To put the figures in perspective, the 300 row houses in question represent only a relatively small fraction of the city's 18,000 public housing units, which include high-rise projects, senior citizens' housing and conventional low-rise developments. Yet the shocking fact is, the current number of vacant and abandoned units still represents an increase of between 500 percent and 600 percent over just a few years ago. What accounts for the spiraling number of vacant dwellings at the very time homelessness is on the rise?
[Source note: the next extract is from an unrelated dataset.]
Calculated properties

Within transition-state theory on HSE06-D3(BJ) on r²SCAN+rVV10 geometries, a single sulfur atom on a suspended graphene membrane with one carbon atom missing (remark: not checked against measurements; only between two bound sites, not for getting free; rough, by a factor of ten or more; no tunnelling) is found to have a log10 of the rate of crossing the barrier through the sheet in s⁻¹ (from where it lands, 25 °C) of -28.4 and a log10 of the rate of crossing the barrier through the sheet in s⁻¹ (from where it lands, 400 °C) of -5.4. The reaction Si-O + H2O → Si-OH + H-O of one molecule with one Si-O bond in organosilicate glass (SiCOH) with one methyl group to each Si (modelled as Si22C22O33H66) (at one 1.63 Å bond picked as typical, with the attacked Si bonded to 3 O and 1 C, and the leaving O to 2 Si at an angle of 148° to the bond) was studied in r²SCAN on r²SCAN+rVV10 geometries (remark: barely checked against measurements; the glass is a bond-switching model; probably about 0.2 eV too low, to judge by coupled cluster on molecules), where its transition-state energy (relative to the free gas and the empty glass) equals 1.58 eV and its activation barrier (from the molecule's lowest state beside the bond) equals 1.71 eV. Within PBE0-D3(BJ), gaseous ZrCp(OH)3 is found to have a dipole moment of 2.66 D, a HOMO energy of -7.26 eV, a computed HOMO-LUMO gap of 6.92 eV, a zero-point energy of 318.9 kJ/mol, a standard entropy at 298 K of 460 J/(mol K) and a harmonic wavenumber of the strongest infrared band of 4008 cm-1. the aqueous cleavage of the Hf-N bond of Hf(NH2)3-NHHf(NH2)3 (a cluster model of a nitrogen-rich nitride of Hf) by H2O2 (keeping its O-O bond) (3 further explicit waters, etchant at 1 mol/L, a path on which the metal first binds the new group) was studied in ωB97M-V/SMD//B3LYP-D4 (remark: this method missed its lab check; rough, as its top isn't a saddle; the metal has fewer neighbors than in many solids, so may react far more easily than its film; the metal may hold too few waters; ωB97M-V's barriers on metals are below measured ones; forms with a further bridge, which can be much lower, were left out), where its Gibbs energy barrier at 25 °C (largest rise from the reactants or any minimum reached first, even off the path) equals 49.8 kJ/mol and its log10 of the Eyring rate per bond in s⁻¹ (25 °C, 1 mol/L of etchant) equals 4.1. SF6 adsorbed on bare Si(100), with buckled dimers (p(2×2)) (coverage 0.85 per nm², intact) was studied in HSE06-D3//r²SCAN+rVV10 (remark: the same calculation in r2SCAN+rVV10 missed its lab check; at best metastable, as a reacted form is lower in r2SCAN+rVV10), where its adsorption energy (negative if bound) equals -0.27 eV. gaseous MoCl2(NH2)⁺ (triplet, cation of: amidodichloromolybdenum) was studied in ωB97M-V//ωB97X-D3(BJ) (remark: the singlet is spin-contaminated, so the true gap is probably about twice this), where its electronic energy of the singlet relative to the triplet equals 0.27 eV. Within transition-state theory on HSE06-D3(BJ)//r²SCAN+rVV10, the reaction [C4H4N]* + HfCl4 → Cl* + [C4H4N]HfCl3 at a full inhibitor layer of pyrrole (bound by pyrrole + OH* → C4H4N* + H2O; 3.3 per nm²) on amorphous HfO2 with 6.7×10¹⁴ OH/cm² (1.19 nm² cell, gas at 10 Pa) (remark: not checked against measurements; from a constrained structure, not a true saddle; in the adsorbed product the ligand only bridges to the surface; one patch of a glass that a learned potential made; other bonds change too; the products lie above the transition state; with estimated vibrations) is found to have a log10 of the reverse rate constant in s⁻¹ (250 °C) of 7.8. Within RPBE, Si substituting for Cu at the coincidence interface of Al-terminated θ-CuAl2(001) with TiN(001) (one solute atom per 0.72 nm², matched at 1:4 surface cells, rotated by 0°, TiN strained by 0.3% and 0.3%) (remark: not checked against measurements; an idealized interface, with no sites tried inside the TiN) is found to have a segregation energy from a substitutional site in bulk CuAl2 (negative if bound) (most stable site) of 0.37 eV.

Several explanations have been offered. Housing officials say many of the vacant units are "partial-rehabs" -- buildings taken over by the Housing Authority 20 years ago that were never completely restored and are now showing their age. In addition, new federal rules and red tape make restoring such units more difficult and expensive than in the past; as a result, vandalized units tend to stay vacant longer. Finally, the drug crisis and the rise in inner-city poverty over the last decade have intensified the isolation and desperation of families in public housing, leaving poor residents less able than ever to cope with eviction and abandonment.